In the thread about running PaStiX on a GPU with Calculix, do these statements agree with it? Answer yes or no for each and quote the deciding words of the thread. 1. The poster got the older PaStiX version used by Calculix to install. 2. The GPU added around 30-40 gflops/second of computation power in the factorization. 3. The reply says General was used because Cholesky seemed more stable than LU-Factorisation.

▶ [Reading text]

#####

Open feacluster opened 2 years ago
After a lot of trial and error and emails with the Pastix developers, I got something working. I have v2.18 built on an Ubuntu VM with one Tesla K80 GPU. Using nvidia-smi I can confirm the GPU does appear to be working with Pastix.
Unfortunately, the solve times and memory usage are double what I expect from Pardiso or Spooles. If anyone has it built on a linux machine with gpu, I would like to send you a 1 million dof model to benchmark.
The reason for most of my build errors was due to nvidia drivers and cuda toolkit not installed properly. The mistake I was making was not doing the pre-installation steps before running the cuda_10.1.243_418.87.00_linux.run script. I was under the impression the *.run file would do everything for me.
My next hurdle was then installing standalone pastix. I could not get the older version used by Calculix to install. But I was able to get the latest version to build ( 6.2.1 ).
I modified the simple.c example to read a matrix in ijv format from Calculix. From that I confirmed the GPU was being used in the factorization. It did speed things up by adding around 30-40 gflops/second of computation power. For comparison, the 2 cpus on the machine did total 30 gflops/second . So the GPU kind of performed as though the machine had four->six cpus instead of just two.
Last challenge was then to modify the pastix.c file in the Calculix source to use the newest version of pastix solver. Made some minor edits and was able to run some models. Unfortunately, I noticed the models took longer and used more memory than Pardiso. For some reason the matrices are being defined as "General" instead of "Symmetric" . This is resulting in double the expected memory usage and long solve times. Another strange thing is Pastix implementation solves the models a few times instead of once . It seems to do it first in mixed precision then tries double precision .
I am not sure why they did this. Will need to research further.. There are some unsymmetric matrices in Calculix , but I believe they are a minority of cases.
Do I understand correct, that you use the vanilla PaStiX version now? This shouldn't work as expected, because we used things like keeping the reordering and merging Matrix patterns to increase the chance to get rid of the reordering and also keep the memory claimed on the GPU because this takes actually a lot of time. We used General, because LU-Factorisation seemed much more stable for us than Cholesky. Solving multiple times could happen if you can't get a decent Residual in mixed precision with double iterative refinement, then we try to do a double factorisation.
What I already can say is, that frequency analysis will not be faster than pardiso.
But seeing the numbers, your GPU seems too slow, this must be FP64, correct? 30-40 GFLOPs/sec is basically not even one core on a new system.

#####

▶ [Information provided]
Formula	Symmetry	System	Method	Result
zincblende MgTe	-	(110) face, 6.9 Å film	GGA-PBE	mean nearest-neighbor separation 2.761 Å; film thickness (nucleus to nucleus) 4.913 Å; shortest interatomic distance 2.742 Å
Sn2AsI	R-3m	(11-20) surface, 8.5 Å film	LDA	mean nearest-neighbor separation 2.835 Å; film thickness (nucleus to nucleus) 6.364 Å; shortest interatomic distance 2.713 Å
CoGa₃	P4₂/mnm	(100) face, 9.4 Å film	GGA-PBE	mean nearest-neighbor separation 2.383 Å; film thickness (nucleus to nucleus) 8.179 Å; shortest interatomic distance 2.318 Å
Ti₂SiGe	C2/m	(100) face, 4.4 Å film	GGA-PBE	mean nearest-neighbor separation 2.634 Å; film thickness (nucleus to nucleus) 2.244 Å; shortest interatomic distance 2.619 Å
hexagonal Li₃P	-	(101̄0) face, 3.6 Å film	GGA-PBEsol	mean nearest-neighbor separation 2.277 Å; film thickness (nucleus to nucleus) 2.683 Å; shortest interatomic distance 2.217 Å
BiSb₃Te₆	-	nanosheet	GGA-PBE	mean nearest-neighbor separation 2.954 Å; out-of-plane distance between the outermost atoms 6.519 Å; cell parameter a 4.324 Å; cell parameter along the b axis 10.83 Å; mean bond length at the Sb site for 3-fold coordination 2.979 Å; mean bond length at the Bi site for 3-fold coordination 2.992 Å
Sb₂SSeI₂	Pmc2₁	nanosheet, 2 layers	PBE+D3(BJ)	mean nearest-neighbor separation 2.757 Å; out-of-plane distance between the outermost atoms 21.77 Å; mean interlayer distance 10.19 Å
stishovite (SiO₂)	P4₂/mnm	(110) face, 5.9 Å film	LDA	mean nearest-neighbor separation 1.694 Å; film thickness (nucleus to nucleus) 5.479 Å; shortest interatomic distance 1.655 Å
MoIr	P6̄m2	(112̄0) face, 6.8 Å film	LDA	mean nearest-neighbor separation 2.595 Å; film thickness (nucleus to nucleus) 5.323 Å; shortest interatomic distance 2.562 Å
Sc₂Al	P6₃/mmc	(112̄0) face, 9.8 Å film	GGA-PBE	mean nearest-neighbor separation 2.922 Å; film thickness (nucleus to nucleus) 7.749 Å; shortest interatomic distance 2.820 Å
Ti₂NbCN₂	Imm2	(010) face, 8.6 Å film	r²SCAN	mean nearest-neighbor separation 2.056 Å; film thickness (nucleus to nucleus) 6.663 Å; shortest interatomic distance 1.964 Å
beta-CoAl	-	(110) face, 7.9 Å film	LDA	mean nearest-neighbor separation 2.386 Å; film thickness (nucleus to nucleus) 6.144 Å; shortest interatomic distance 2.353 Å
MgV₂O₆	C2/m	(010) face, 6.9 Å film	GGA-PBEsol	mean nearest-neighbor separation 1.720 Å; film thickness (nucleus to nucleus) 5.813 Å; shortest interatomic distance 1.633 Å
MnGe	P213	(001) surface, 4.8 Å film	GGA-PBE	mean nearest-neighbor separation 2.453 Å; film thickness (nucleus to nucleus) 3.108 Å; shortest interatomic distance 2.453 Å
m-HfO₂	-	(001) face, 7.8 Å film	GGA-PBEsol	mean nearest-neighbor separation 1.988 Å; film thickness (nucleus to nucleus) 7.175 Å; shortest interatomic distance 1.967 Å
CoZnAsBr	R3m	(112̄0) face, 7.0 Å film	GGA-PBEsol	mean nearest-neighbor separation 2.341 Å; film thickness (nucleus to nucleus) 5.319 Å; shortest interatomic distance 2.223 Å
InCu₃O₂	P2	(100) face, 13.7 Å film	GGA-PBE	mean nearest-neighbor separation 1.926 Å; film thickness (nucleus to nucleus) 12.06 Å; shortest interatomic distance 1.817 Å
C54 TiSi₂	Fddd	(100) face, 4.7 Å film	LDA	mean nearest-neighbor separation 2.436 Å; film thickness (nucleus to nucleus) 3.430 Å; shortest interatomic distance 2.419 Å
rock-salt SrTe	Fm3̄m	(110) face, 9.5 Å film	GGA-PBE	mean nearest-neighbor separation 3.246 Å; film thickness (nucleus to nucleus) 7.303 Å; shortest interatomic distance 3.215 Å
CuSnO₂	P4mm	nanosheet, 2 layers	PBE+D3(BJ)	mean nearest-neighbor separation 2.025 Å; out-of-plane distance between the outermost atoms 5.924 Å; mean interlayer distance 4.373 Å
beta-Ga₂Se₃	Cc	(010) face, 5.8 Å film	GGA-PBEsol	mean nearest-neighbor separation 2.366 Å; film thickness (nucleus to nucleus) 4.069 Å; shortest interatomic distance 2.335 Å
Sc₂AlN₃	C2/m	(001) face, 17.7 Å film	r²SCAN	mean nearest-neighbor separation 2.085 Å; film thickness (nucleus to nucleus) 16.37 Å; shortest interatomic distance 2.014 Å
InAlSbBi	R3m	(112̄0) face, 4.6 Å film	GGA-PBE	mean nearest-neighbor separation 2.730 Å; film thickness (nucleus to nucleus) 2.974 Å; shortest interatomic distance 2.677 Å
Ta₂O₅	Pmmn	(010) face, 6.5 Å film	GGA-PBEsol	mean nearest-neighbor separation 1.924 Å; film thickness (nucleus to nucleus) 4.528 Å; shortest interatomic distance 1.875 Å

#####

▶ [Answer below]
1. No: "I could not get the older version used by Calculix to install."
2. Yes: "It did speed things up by adding around 30-40 gflops/second of computation power."
3. No: "We used General, because LU-Factorisation seemed much more stable for us than Cholesky."